** Opening Passage for review block **
Citation:  2017 ASABE Annual International Meeting  1701337.(doi:10.13031/aim.201701337)
Authors:   Fanyi Liu, Jun Chen
Keywords:   cylinder-lifting test, discrete element method, dynamic angle of repose, parameters study, rotating drum test, static angle of repose.

Abstract. Angles of repose measured in various calibration experiments were widely used to determine the micro-parameters of agricultural bulk materials required in discrete element method. However, the effect of these calibration experiments on the calibrated micro-parameters is still uncertain. In this study, difference among the calibrated micro-parameters of wheat was studied qualitatively and quantitatively by two representative tests, namely the cylinder-lifting test (static angle of repose) and the rotating drum test (dynamic angle of repose). The Plackett-Burman design was firstly simulated to screen the micro-parameters which significantly affected the angles of repose. Based on the simulation results of Box-Behnken design, regression models for the static and dynamic angles of repose with the screened micro-parameters were developed, respectively. The qualitatively comparison was conducted by finding a set of micro-parameters which could simultaneously made the simulated static and dynamic angles of repose matching well with the experimental ones. However, no such set of micro-parameters was found, showing that the two calibration tests will lead to different sets of micro-parameters. For quantitatively comparison, two sets of micro-parameters were respectively calibrated and validated by the two tests, from which large difference was found. Specifically, the wheat-wheat coefficient of static friction, the wheat-acrylic coefficient of static friction and the wheat-wheat coefficient of rolling friction were calibrated as 0.40, 0.42 and 0.092 for the static test, 35%~100% higher than the dynamic test (0.20, 0.31 and 0.048). Both the qualitative and quantitative studies indicate that the two calibration experiments have an effect on the calibrated micro-parameters of wheat.
** Closing Passage for review block **
Required tasks –
1. List every keyword given on the "Keywords:" line of the text on calibrating wheat micro-parameters.
2. Answer these short questions from the text on calibrating wheat micro-parameters, and mark your answers in the same way.
(a) Who are the authors?
(b) Which design was simulated first to screen the micro-parameters?
(c) What value was calibrated for the wheat-acrylic coefficient of static friction in the static test?
** Opening Records supplied block **
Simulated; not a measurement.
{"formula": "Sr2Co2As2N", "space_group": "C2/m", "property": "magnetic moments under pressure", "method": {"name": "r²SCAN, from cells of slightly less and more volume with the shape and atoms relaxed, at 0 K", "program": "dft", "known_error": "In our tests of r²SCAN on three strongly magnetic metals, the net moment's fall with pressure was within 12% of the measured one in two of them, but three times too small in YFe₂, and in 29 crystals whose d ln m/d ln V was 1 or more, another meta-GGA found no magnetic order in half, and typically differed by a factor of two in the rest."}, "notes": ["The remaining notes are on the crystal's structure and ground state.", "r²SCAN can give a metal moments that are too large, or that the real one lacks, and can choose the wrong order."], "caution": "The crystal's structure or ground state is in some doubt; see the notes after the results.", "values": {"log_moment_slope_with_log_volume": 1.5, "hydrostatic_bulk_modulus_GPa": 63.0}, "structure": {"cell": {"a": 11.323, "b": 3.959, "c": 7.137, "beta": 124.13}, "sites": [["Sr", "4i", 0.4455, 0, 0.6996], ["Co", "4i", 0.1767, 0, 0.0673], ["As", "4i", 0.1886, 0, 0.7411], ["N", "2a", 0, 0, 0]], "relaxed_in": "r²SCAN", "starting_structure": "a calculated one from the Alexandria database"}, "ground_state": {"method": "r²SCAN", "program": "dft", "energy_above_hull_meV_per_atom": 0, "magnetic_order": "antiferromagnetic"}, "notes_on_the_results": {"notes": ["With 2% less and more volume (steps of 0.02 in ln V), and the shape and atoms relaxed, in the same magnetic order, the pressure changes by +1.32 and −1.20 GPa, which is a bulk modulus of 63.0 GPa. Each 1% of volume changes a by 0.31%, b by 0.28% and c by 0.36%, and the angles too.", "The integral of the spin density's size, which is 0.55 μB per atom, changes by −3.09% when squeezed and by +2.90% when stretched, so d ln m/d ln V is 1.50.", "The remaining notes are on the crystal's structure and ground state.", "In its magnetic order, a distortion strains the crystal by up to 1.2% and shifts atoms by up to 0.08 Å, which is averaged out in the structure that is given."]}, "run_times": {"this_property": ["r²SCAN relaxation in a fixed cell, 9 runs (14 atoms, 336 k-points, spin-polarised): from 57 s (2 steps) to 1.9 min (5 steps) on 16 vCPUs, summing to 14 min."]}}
** Closing Records supplied block **
** Opening Records supplied block **
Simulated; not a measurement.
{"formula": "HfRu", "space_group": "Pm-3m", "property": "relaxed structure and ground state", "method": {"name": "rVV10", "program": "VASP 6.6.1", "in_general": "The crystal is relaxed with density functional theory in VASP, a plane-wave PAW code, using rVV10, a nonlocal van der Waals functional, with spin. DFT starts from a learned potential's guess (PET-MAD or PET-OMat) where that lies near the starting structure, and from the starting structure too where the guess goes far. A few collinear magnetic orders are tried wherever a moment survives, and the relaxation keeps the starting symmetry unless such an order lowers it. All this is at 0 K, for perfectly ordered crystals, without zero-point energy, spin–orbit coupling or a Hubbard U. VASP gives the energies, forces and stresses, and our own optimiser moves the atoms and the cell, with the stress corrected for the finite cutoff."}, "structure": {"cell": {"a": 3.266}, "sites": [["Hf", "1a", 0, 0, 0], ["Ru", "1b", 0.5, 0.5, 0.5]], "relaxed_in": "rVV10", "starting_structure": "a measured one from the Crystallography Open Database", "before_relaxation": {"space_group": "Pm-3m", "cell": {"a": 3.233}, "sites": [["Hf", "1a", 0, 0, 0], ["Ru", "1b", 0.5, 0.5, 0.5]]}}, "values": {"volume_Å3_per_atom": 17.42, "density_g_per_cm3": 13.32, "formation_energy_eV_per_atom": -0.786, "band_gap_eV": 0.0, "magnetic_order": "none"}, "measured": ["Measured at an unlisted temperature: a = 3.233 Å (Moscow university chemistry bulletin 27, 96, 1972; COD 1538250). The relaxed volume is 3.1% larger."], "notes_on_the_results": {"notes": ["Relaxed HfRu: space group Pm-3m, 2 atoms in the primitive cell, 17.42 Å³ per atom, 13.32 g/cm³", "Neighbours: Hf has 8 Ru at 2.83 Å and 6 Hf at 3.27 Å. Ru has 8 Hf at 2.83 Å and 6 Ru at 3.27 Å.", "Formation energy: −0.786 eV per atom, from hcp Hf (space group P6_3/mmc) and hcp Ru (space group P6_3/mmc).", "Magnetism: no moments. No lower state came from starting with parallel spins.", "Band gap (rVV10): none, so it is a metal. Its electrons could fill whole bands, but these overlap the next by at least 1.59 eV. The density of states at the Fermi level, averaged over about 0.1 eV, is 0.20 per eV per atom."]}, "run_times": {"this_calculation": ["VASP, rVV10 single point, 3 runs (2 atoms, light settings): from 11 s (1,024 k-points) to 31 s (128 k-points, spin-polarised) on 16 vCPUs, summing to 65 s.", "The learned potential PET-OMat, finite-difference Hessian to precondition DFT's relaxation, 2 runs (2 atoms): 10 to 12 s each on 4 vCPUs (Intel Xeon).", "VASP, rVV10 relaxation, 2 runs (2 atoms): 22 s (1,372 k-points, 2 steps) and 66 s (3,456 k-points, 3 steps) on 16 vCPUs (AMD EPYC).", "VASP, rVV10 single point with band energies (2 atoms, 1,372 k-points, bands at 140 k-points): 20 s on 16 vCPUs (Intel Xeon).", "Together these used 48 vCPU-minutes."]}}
** Closing Records supplied block **
Task responses –
1.
- cylinder-lifting test
- discrete element method
- dynamic angle of repose
- parameters study
- rotating drum test
- static angle of repose

2.
(a) Fanyi Liu and Jun Chen
(b) The Plackett-Burman design
(c) 0.42